Aside from the law, life comes with it’s own set of invisible societal rules which, as a parent, we feel we are expected to follow.
Children should sit down when they are eating.
Children should use a knife and fork.
Children should go to bed when they are told, and at a reasonable time.
Children should be out of nappies before pre school.
Children should say please and thank you.
You know the ones, the list is endless.
When our children do not conform to these rules we, as their parents, feel like we’ve failed.
Well, allow me to let you into a secret!
As a parent, well actually, as a human being, you have your very own mind, body and soul, well, that’s no secret, however, the secret lies in, who is in charge of making the rules!
The rules you make are not set in stone! Rules CAN change! And more importantly the rules you make do not have to conform with those societal rules.
Yes, conforming to the world’s norm, those societal, unwritten rules is the ‘easy option’. I’m not suggesting they are easy to adhere to, but easy, in the sense that we naturally take them on board as the norm, and we happily except and allow them to become our own personal rules. However, this ‘easy option’, that we all know and strive to adhere to, is NOT the only option.
If you or your child feel like a failure everyday because for whatever reason, you or they can not abide by these rules that you (or society) have created then, change them!
If you change the way you think you and your child will succeed. Let me explain…
Morgan has ADHD and as a young child he never went to sleep before 10.30pm. (it’s even later now!)
Does that mean as a parent I failed everyday single day for not ensuring my child was in bed at a reasonable time?
According to those unwritten societal rules, yes I did, I failed! I was one of those crap parents!
How did I feel? Yep, pretty crap!
I used to spend many a night, screaming, shouting, crying, threatening and punishing him for not going to bed when I had told him, at what I believed to be an appropriate bedtime for a child of his age.
I was angry and stressed because I felt like a complete failure and he was angry and stressed because I was cross and upset with him. We both dreaded bedtime.
Who won? Nobody!
Eventually, I was able to stop and think about what I was doing and rethink what I was actually trying to achieve. Thankfully, I realized that I was actually trying to adhere to an expectation that didn’t fit my values.
I believed, and still do, that bedtime should be a calm time, where you can talk about the day, read a bedtime story, relax in a safe environment and look forward to the new day ahead.

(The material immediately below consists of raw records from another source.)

Output of a DFT surrogate for known or invented materials (not calculations).

[ML-r2SCAN+rVV10 shifted to the HSE06 gap] Cs2RbCaCl5 (space group Cmc2_1): predicted blueshift of the absorption onset from the bandgap = 0.141 eV
[ML-r2SCAN+U shifted to the HSE06 gap] Sr2ScFePo2O12 (space group P-1): predicted blueshift of the absorption onset from the bandgap = 0.187 eV
[ML-r2SCAN shifted to the HSE06 gap] Li3AlSiO5 (space group Pna21): predicted blueshift of the absorption onset from the bandgap = 0.500 eV
[ML-r2SCAN shifted to the HSE06 gap + SOC] Na4Al2BiSb (space group Amm2): predicted blueshift of the absorption onset from the bandgap = 0.305 eV
[ML-r2SCAN shifted to the HSE06 gap] AgNpO2(TeO3) (space group P2_1/c): predicted blueshift of the absorption onset from the bandgap = 0.057 eV
[ML-r2SCAN shifted to the HSE06 gap] CsNbO2F2 (space group Amm2): predicted blueshift of the absorption onset from the bandgap = 0.553 eV
[ML-r2SCAN+rVV10 shifted to the HSE06 gap] Cs6Ba4Cu12Se13 (space group Im-3): predicted blueshift of the absorption onset from the bandgap = 0.107 eV
[ML-r2SCAN shifted to the HSE06 gap + SOC] La2Cu2O5 (space group C2/m): predicted blueshift of the absorption onset from the bandgap = 0.156 eV
[ML-r2SCAN shifted to the HSE06 gap] Gd3C3N6Cl2F (space group C2/c): predicted blueshift of the absorption onset from the bandgap = 0.123 eV
[ML-r2SCAN+U shifted to the HSE06 gap] monoclinic CeNbO4: predicted blueshift of the absorption onset from the bandgap = 0.176 eV
[ML-r2SCAN shifted to the HSE06 gap] AgScF4 (space group P2_1/c): predicted blueshift of the absorption onset from the bandgap = 0.714 eV
[ML-r2SCAN+rVV10 shifted to the HSE06 gap] Zn2H12Cl4HgN2O (space group P2_1/m): predicted blueshift of the absorption onset from the bandgap = 0.270 eV
[ML-r2SCAN shifted to the HSE06 gap] RbCsIn2O2 (space group Cm): predicted blueshift of the absorption onset from the bandgap = 0.485 eV
[ML-r2SCAN+rVV10 shifted to the HSE06 gap] Ag3TePd2I9 (space group P-1): predicted blueshift of the absorption onset from the bandgap = 0.167 eV
[ML-r2SCAN+rVV10 shifted to the HSE06 gap] CsTlMnAt4 (space group P2_1/m): predicted blueshift of the absorption onset from the bandgap = 0.133 eV
[ML-r2SCAN+rVV10 shifted to the HSE06 gap] BaBeBiH (space group P3m1): predicted blueshift of the absorption onset from the bandgap = 0.518 eV
[ML-r2SCAN shifted to the HSE06 gap] Ca3Mg3Te2O12 (space group Ia-3d): predicted blueshift of the absorption onset from the bandgap = 0.392 eV
[ML-r2SCAN+rVV10 shifted to the HSE06 gap] SeF6 (space group C2/m): predicted blueshift of the absorption onset from the bandgap = 0.500 eV
[ML-r2SCAN+rVV10 shifted to the HSE06 gap] Cd(PF6)2 (space group P-4m2): predicted blueshift of the absorption onset from the bandgap = 0.687 eV
[ML-r2SCAN shifted to the HSE06 gap] SrIrWO6 (space group P312): predicted blueshift of the absorption onset from the bandgap = 0.082 eV
[ML-r2SCAN+rVV10 shifted to the HSE06 gap] Rb2CsTaSe4 (space group I-42m): predicted blueshift of the absorption onset from the bandgap = 0.037 eV
[ML-r2SCAN+rVV10 shifted to the HSE06 gap] C22H30N12PtO8 (space group P-1): predicted blueshift of the absorption onset from the bandgap = 0.094 eV
[ML-r2SCAN shifted to the HSE06 gap] Ag2ScRuO5 (space group P2/c): predicted blueshift of the absorption onset from the bandgap = 0.118 eV
[ML-r2SCAN shifted to the HSE06 gap + SOC] P2Ge2S (space group Pnma): predicted blueshift of the absorption onset from the bandgap = 0.448 eV
[ML-r2SCAN shifted to the HSE06 gap] BaAl2H3F5 (space group P21): predicted blueshift of the absorption onset from the bandgap = 0.302 eV
[ML-r2SCAN shifted to the HSE06 gap] Na2BaZnAs2 (space group Pmc2_1): predicted blueshift of the absorption onset from the bandgap = 0.118 eV
[ML-r2SCAN shifted to the HSE06 gap] Rb4TlIn3O8 (space group R-3m): predicted blueshift of the absorption onset from the bandgap = 0.575 eV
[ML-r2SCAN shifted to the HSE06 gap] Sc(SiO3)2 (space group P2_1/c): predicted blueshift of the absorption onset from the bandgap = 0.055 eV
[ML-r2SCAN+rVV10 shifted to the HSE06 gap] Sn7H14BrN10NdO6 (space group C2/c) (remark: 4f levels left out): predicted blueshift of the absorption onset from the bandgap = 0.280 eV
[ML-r2SCAN+rVV10 shifted to the HSE06 gap] CsK2Ag3P2 (space group R-3m): predicted blueshift of the absorption onset from the bandgap = 0.032 eV
[ML-r2SCAN+rVV10 shifted to the HSE06 gap] C14H10N2O4CoS4 (space group P-1): predicted blueshift of the absorption onset from the bandgap = 0.069 eV
[ML-r2SCAN shifted to the HSE06 gap] Hg7As6Br4 (space group P21/c): predicted blueshift of the absorption onset from the bandgap = 0.258 eV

Output of a DFT surrogate for known or invented materials

Calculations on a-La<sub>16.2</sub>Te<sub>11.7</sub>Sc<sub>9.8</sub>O<sub>62.3</sub> with ML-r2SCAN (remark: a learned potential made the glass) yield a formation energy per atom (ΔE<sub>f</sub>) of -2.79 eV atom⁻¹. With ML-r2SCAN, we obtain for a-La<sub>17.1</sub>Mg<sub>13.9</sub>Si<sub>9.8</sub>O<sub>59.2</sub> (remark: a learned potential made the glass) a formation energy per atom (ΔE<sub>f</sub>) of -3.30 eV atom⁻¹. With ML-r2SCAN+D3, we obtain for amorphous gallium-tellurium-sulfur (34 at.% Ga, 43 at.% Te and 23 at.% S) (remark: a learned potential made the glass) a formation energy per atom (ΔE<sub>f</sub>) of -0.35 eV atom⁻¹. Calculations on a-Al<sub>27.6</sub>La<sub>12.1</sub>Ti<sub>3.5</sub>O<sub>37.5</sub>N<sub>19.3</sub> with ML-r2SCAN (remark: a learned potential made the glass) yield a formation energy per atom (ΔE<sub>f</sub>) of -2.60 eV atom⁻¹. With ML-r2SCAN+D3, we obtain for amorphous scandium-germanium-arsenic-tellurium (3 at.% Sc, 4 at.% Ge, 3 at.% As and 90 at.% Te) (remark: a learned potential made the glass) a formation energy per atom (ΔE<sub>f</sub>) of 0.08 eV atom⁻¹. Calculations on amorphous Mg75As25 oxynitride with 6% N with ML-r2SCAN (remark: a learned potential made the glass) yield a formation energy per atom (ΔE<sub>f</sub>) of -2.52 eV atom⁻¹. With ML-r2SCAN, we obtain for a-Si<sub>27.1</sub>Y<sub>5.8</sub>Ti<sub>1.4</sub>O<sub>65.7</sub> (remark: a learned potential made the glass) a formation energy per atom (ΔE<sub>f</sub>) of -3.06 eV atom⁻¹. Calculations on amorphous Sc96Sr4 oxide with ML-r2SCAN (remark: a learned potential made the glass) yield a formation energy per atom (ΔE<sub>f</sub>) of -3.43 eV atom⁻¹. Calculations on amorphous gallium-antimony-tellurium-selenium (7 at.% Ga, 17 at.% Sb, 22 at.% Te and 54 at.% Se) with ML-r2SCAN+D3 (remark: a learned potential made the glass) yield a formation energy per atom (ΔE<sub>f</sub>) of -0.13 eV atom⁻¹. Calculations on amorphous germanium-antimony-tellurium (23 at.% Ge, 25 at.% Sb and 52 at.% Te) with ML-r2SCAN+D3 (remark: a learned potential made the glass) yield a formation energy per atom (ΔE<sub>f</sub>) of 0.03 eV atom⁻¹. With ML-r2SCAN, we obtain for amorphous Al66Si30Y4 oxide (remark: a learned potential made the glass) a formation energy per atom (ΔE<sub>f</sub>) of -3.08 eV atom⁻¹. Calculations on amorphous Ge30Si30Se27Te13 with ML-r2SCAN+D3 (remark: a learned potential made the glass) yield a formation energy per atom (ΔE<sub>f</sub>) of -0.05 eV atom⁻¹. Calculations on amorphous Ge37As18Si36Te9 with ML-r2SCAN+D3 (remark: a learned potential made the glass) yield a formation energy per atom (ΔE<sub>f</sub>) of -0.09 eV atom⁻¹. With ML-r2SCAN, we obtain for a-Si<sub>22.9</sub>Sr<sub>12.1</sub>Ti<sub>5.2</sub>O<sub>42.4</sub>N<sub>17.3</sub> (remark: a learned potential made the glass) a formation energy per atom (ΔE<sub>f</sub>) of -2.52 eV atom⁻¹. With ML-r2SCAN, we obtain for a-Si<sub>23.9</sub>Ta<sub>6.7</sub>La<sub>6.7</sub>O<sub>38.9</sub>N<sub>23.8</sub> (remark: a learned potential made the glass) a formation energy per atom (ΔE<sub>f</sub>) of -2.29 eV atom⁻¹. Calculations on amorphous Ge75Y25 oxynitride with 29% N with ML-r2SCAN (remark: a learned potential made the glass) yield a formation energy per atom (ΔE<sub>f</sub>) of -1.99 eV atom⁻¹. With ML-r2SCAN+D3, we obtain for amorphous Ge20As9Se71 (remark: a learned potential made the glass) a formation energy per atom (ΔE<sub>f</sub>) of -0.11 eV atom⁻¹. With ML-r2SCAN+D3, we obtain for amorphous Ge11Sb8Se81 (remark: a learned potential made the glass) a formation energy per atom (ΔE<sub>f</sub>) of -0.05 eV atom⁻¹. Calculations on a-Si<sub>18.9</sub>Sc<sub>8.2</sub>Al<sub>5.3</sub>Ti<sub>3.2</sub>O<sub>64.4</sub> with ML-r2SCAN (remark: a learned potential made the glass) yield a formation energy per atom (ΔE<sub>f</sub>) of -3.12 eV atom⁻¹. Calculations on a-Si<sub>23.5</sub>La<sub>12.6</sub>O<sub>60.1</sub>N<sub>3.8</sub> with ML-r2SCAN (remark: a learned potential made the glass) yield a formation energy per atom (ΔE<sub>f</sub>) of -3.09 eV atom⁻¹. Calculations on amorphous Sb14As16Se70 with ML-r2SCAN+D3 (remark: a learned potential made the glass) yield a formation energy per atom (ΔE<sub>f</sub>) of -0.04 eV atom⁻¹. Calculations on amorphous As17Se16Ga9S55Te3 with ML-r2SCAN+D3 (remark: a learned potential made the glass) yield a formation energy per atom (ΔE<sub>f</sub>) of -0.12 eV atom⁻¹. Calculations on amorphous Ge10Ga12Te70Se8 with ML-r2SCAN+D3 (remark: a learned potential made the glass) yield a formation energy per atom (ΔE<sub>f</sub>) of -0.06 eV atom⁻¹. With ML-r2SCAN+D3, we obtain for amorphous Ge21Si22As3Se35S19 (remark: a learned potential made the glass) a formation energy per atom (ΔE<sub>f</sub>) of -0.28 eV atom⁻¹.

This was far from where we were!
I came to the conclusion that these values meant more to me than following the expected societal norm, to have my 4-year-old in bed by 7pm! So I changed the rules!
For our family this meant, as a younger child, I would expect Morgan to be in his room around 8pm (I love him dearly, but I’d had enough of him by then!) he would generally entertain himself for this time, with that well known virtual babysitter, the ipad (another unwritten societal view). I knew that Morgan didn’t ever fall asleep until 10.30pm at the earliest, so, the bedtime routine began at 9.30pm. It was calm, he had a bath, we read a story, talked about the day past and the day ahead. He was tired by this time and he went to sleep.
Who won? We all did!
I was no longer a failure. And more importantly, Morgan was no longer a failure. I had stopped setting Morgan up to fail, he was no longer three and a half hours late for bed. 7pm, that evil hour in my head, the time that I used to dread, just became another number on the clock and the bedtime routine became one hour of calm instead of three and a half hours of hell.

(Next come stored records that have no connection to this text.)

# Surrogate-model predictions for possibly hypothetical materials (not simulated directly)

1. glassy 40SiO2–38.8HfO2–13.9Ta2O5–7.3Al2O3 (mol%): ML-r2SCAN with HSE06's shift (remark: a learned potential made the glass; this method failed a lab check) estimated Tauc gap energy ET 5.18 eV
2. glassy 80.2SrO–13.8Ta2O5–6B2O3 (mol%): ML-r2SCAN with HSE06's shift (remark: a learned potential made the glass; this method failed a lab check) estimated Tauc gap energy ET 4.98 eV
3. glassy S1Se99: ML-r2SCAN with HSE06's shift (remark: a learned potential made the glass; this method failed a lab check) estimated Tauc gap energy ET 1.48 eV
4. amorphous B43Si41Al11La5 oxide: ML-r2SCAN with HSE06's shift (remark: a learned potential made the glass; this method failed a lab check) estimated Tauc gap energy ET 6.99 eV
5. glassy 74SiO2–10.5Al2O3–15.5SrO (mol%): ML-r2SCAN with HSE06's shift (remark: a learned potential made the glass; this method failed a lab check) estimated Tauc gap energy ET 6.70 eV
6. glassy Hf0.65Si0.18Al0.17O0.766N0.766: ML-r2SCAN with HSE06's shift (remark: a learned potential made the glass; this method failed a lab check) estimated Tauc gap energy ET 3.60 eV
7. glassy 78SiO2–13.4La2O3–8.5B2O3 (mol%): ML-r2SCAN with HSE06's shift (remark: a learned potential made the glass; this method failed a lab check) estimated Tauc gap energy ET 6.59 eV
8. glassy Y0.38Al0.34Si0.16Hf0.12O1.213N0.285: ML-r2SCAN with HSE06's shift (remark: a learned potential made the glass; this method failed a lab check) estimated Tauc gap energy ET 4.55 eV
9. glassy Nb41As11Se25Te23: ML-r2SCAN with HSE06's shift (remark: a learned potential made the glass; this method failed a lab check) estimated Tauc gap energy ET 1.73 eV
10. glassy 67.1SiO2–15.6La2O3–17.3TiO2 (mol%): ML-r2SCAN with HSE06's shift (remark: a learned potential made the glass; this method failed a lab check) estimated Tauc gap energy ET 4.65 eV
11. amorphous Al46Lu39Ti15 oxide: ML-r2SCAN with HSE06's shift (remark: a learned potential made the glass; this method failed a lab check) estimated Tauc gap energy ET 4.46 eV
12. amorphous In5Al95: ML-r2SCAN with HSE06's shift (remark: a learned potential made the glass; this method failed a lab check) estimated Tauc gap energy ET 2.17 eV
13. glassy 37.9Al2O3–23.4B2O3–38.7SiO2 (mol%): ML-r2SCAN with HSE06's shift (remark: a learned potential made the glass; this method failed a lab check) estimated Tauc gap energy ET 6.61 eV
14. glassy Ge29As27Sb4Te40: ML-r2SCAN with HSE06's shift (remark: a learned potential made the glass; this method failed a lab check) estimated Tauc gap energy ET 0.53 eV
15. glassy As45Sb17Se23Te15: ML-r2SCAN with HSE06's shift (remark: a learned potential made the glass; this method failed a lab check) estimated Tauc gap energy ET 0.84 eV
16. glassy 38.9Y2O3–61.1ZrO2 (mol%): ML-r2SCAN with HSE06's shift (remark: a learned potential made the glass; this method failed a lab check) estimated Tauc gap energy ET 5.26 eV
17. glassy 91.2SiO2–3.6K2O–5.2HfO2 (mol%): ML-r2SCAN with HSE06's shift (remark: a learned potential made the glass; this method failed a lab check) estimated Tauc gap energy ET 6.87 eV
18. glassy 60HfO2–25La2O3–15SrO (mol%): ML-r2SCAN with HSE06's shift (remark: a learned potential made the glass; this method failed a lab check) estimated Tauc gap energy ET 5.38 eV
19. amorphous Zr59La26Hf15 oxynitride with 14% N: ML-r2SCAN with HSE06's shift (remark: a learned potential made the glass; this method failed a lab check) estimated Tauc gap energy ET 3.86 eV
20. amorphous In62Ti38 oxide: ML-r2SCAN with HSE06's shift (remark: a learned potential made the glass; this method failed a lab check) estimated Tauc gap energy ET 3.55 eV
21. glassy Si44Zn20Te36: ML-r2SCAN with HSE06's shift (remark: a learned potential made the glass; this method failed a lab check) estimated Tauc gap energy ET 1.07 eV
22. amorphous Sn8Ge92: ML-r2SCAN with HSE06's shift (remark: a learned potential made the glass; this method failed a lab check) estimated Tauc gap energy ET 0.35 eV
23. glassy As17Si14Te69: ML-r2SCAN with HSE06's shift (remark: a learned potential made the glass; this method failed a lab check) estimated Tauc gap energy ET 0.80 eV
24. amorphous In59Zn31Ni10 oxide: ML-r2SCAN with HSE06's shift (remark: a learned potential made the glass; this method failed a lab check) estimated Tauc gap energy ET 1.98 eV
# Predictions of a model fitted to DFT for known or invented materials

When non-crystalline AsTeS (atomic ratio As:Te:S = 32:41:27) is calculated with ML-r2SCAN+rVV10 (remark: a learned potential made the glass), the Young's modulus is 17.8 GPa.
We ran ML-r2SCAN+rVV10 on non-crystalline IrBH (atomic ratio Ir:B:H = 69:16:15, ρ = 2.285 g/cm³) (remark: a learned potential made the glass) and found that its Young's modulus is 185 GPa.
When amorphous Ge39Bi22Si5S34 is calculated with ML-r2SCAN+rVV10 (remark: a learned potential made the glass), the Young's modulus is 37.0 GPa.
When non-crystalline Al–Y–B–Si–O (23.4 at.% Al, 12.3 at.% Y, 2 at.% B, 2 at.% Si and 60.4 at.% O) is calculated with ML-r2SCAN+rVV10 (remark: a learned potential made the glass), the Young's modulus is 121 GPa.
When non-crystalline Sn–Ge–Al–In–O (27.8 at.% Sn, 2.4 at.% Ge, 2 at.% Al, 1.7 at.% In and 66 at.% O) is calculated with ML-r2SCAN+rVV10 (remark: a learned potential made the glass), the Young's modulus is 126 GPa.
We ran ML-r2SCAN+rVV10 on non-crystalline Ga–Sn–Hf–O (17 at.% Ga, 16.6 at.% Sn, 2.5 at.% Hf and 63.8 at.% O) (remark: a learned potential made the glass) and found that its Young's modulus is 132 GPa.
When non-crystalline Ge–O–N (40.5 at.% Ge, 16.7 at.% O and 42.9 at.% N) is calculated with ML-r2SCAN+rVV10 (remark: a learned potential made the glass), the Young's modulus is 114 GPa.
When amorphous Ge49Ti35Ba16 oxide is calculated with ML-r2SCAN+rVV10 (remark: a learned potential made the glass), the Young's modulus is 67 GPa.
When non-crystalline GeTeSe (atomic ratio Ge:Te:Se = 37:39:24) is calculated with ML-r2SCAN+rVV10 (remark: a learned potential made the glass), the Young's modulus is 21.6 GPa.
When amorphous As18Ge8Se74 is calculated with ML-r2SCAN+rVV10 (remark: a learned potential made the glass), the Young's modulus is 13.3 GPa.
When non-crystalline Hf–Te–O–N (32.6 at.% Hf, 3.2 at.% Te, 49.4 at.% O and 14.8 at.% N) is calculated with ML-r2SCAN+rVV10 (remark: a learned potential made the glass), the Young's modulus is 148 GPa.
We ran ML-r2SCAN+rVV10 on amorphous Si56La22Al16N6 oxide (remark: a learned potential made the glass) and found that its Young's modulus is 75 GPa.
We ran ML-r2SCAN on a-Ni0.49Sr0.21Cu0.2Ti0.1 (remark: a learned potential made the glass; the modulus is about 15% above a fully relaxed glass's) and found that its Young's modulus is 54 GPa.
We ran ML-r2SCAN+rVV10 on non-crystalline Zr–Sn–Y–O–N (24.3 at.% Zr, 9.8 at.% Sn, 5.1 at.% Y, 30.4 at.% O and 30.4 at.% N) (remark: a learned potential made the glass) and found that its Young's modulus is 132 GPa.
When amorphous W69Ir31 is calculated with ML-r2SCAN (remark: a learned potential made the glass; the modulus is about 15% above a fully relaxed glass's), the Young's modulus is 226 GPa.
When non-crystalline Zr–Y–Hf–O (19.2 at.% Zr, 9.8 at.% Y, 5.9 at.% Hf and 65 at.% O) is calculated with ML-r2SCAN+rVV10 (remark: a learned potential made the glass), the Young's modulus is 135 GPa.
When non-crystalline SiSbTeSe (atomic ratio Si:Sb:Te:Se = 27:17:33:23) is calculated with ML-r2SCAN+rVV10 (remark: a learned potential made the glass), the Young's modulus is 18.3 GPa.
We ran ML-r2SCAN+rVV10 on non-crystalline W–Zn–O (22.7 at.% W, 4.6 at.% Zn and 72.7 at.% O) (remark: a learned potential made the glass) and found that its Young's modulus is 39.0 GPa.
When amorphous Sn69Ge16Zn10Al5 oxide is calculated with ML-r2SCAN+rVV10 (remark: a learned potential made the glass), the Young's modulus is 118 GPa.
When non-crystalline CrH (atomic ratio Cr:H = 94:6, ρ = 2.196 g/cm³) is calculated with ML-r2SCAN+rVV10 (remark: a learned potential made the glass), the Young's modulus is 138 GPa.
We ran ML-r2SCAN+rVV10 on non-crystalline Pb–Zn–O (44.5 at.% Pb, 5.5 at.% Zn and 50 at.% O) (remark: a learned potential made the glass) and found that its Young's modulus is 31.6 GPa.
We ran ML-r2SCAN+rVV10 on non-crystalline Si–P–O (21.2 at.% Si, 10.4 at.% P and 68.4 at.% O) (remark: a learned potential made the glass) and found that its Young's modulus is 60 GPa.
When non-crystalline Al–Si–La–Mg–O (14.5 at.% Al, 13 at.% Si, 6.5 at.% La, 4.2 at.% Mg and 61.8 at.% O) is calculated with ML-r2SCAN+rVV10 (remark: a learned potential made the glass), the Young's modulus is 94 GPa.
We ran ML-r2SCAN+rVV10 on non-crystalline In–W–O (38.1 at.% In, 1.2 at.% W and 60.7 at.% O) (remark: a learned potential made the glass) and found that its Young's modulus is 106 GPa.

Did society still judge me as a bad parent for allowing my child to go to bed at 10.30pm? Yes of course, but, they did when I was failing at the 7pm bedtime routine so, there’s no escaping! At least this way, he was able to follow my new, yet achievable rules, we were both calm and we were both happy.
Of course, it’s not really a secret, but, I feel it’s something that we often forget.
You are in charge of your own mind! You are in charge of making the rules. Make rules that work for you and your family, don’t lose sight of your values, to for fulfil someone else’s expectation.
Changing the rules will abort failure and create success and will transform sadness and stress into happiness and achievement.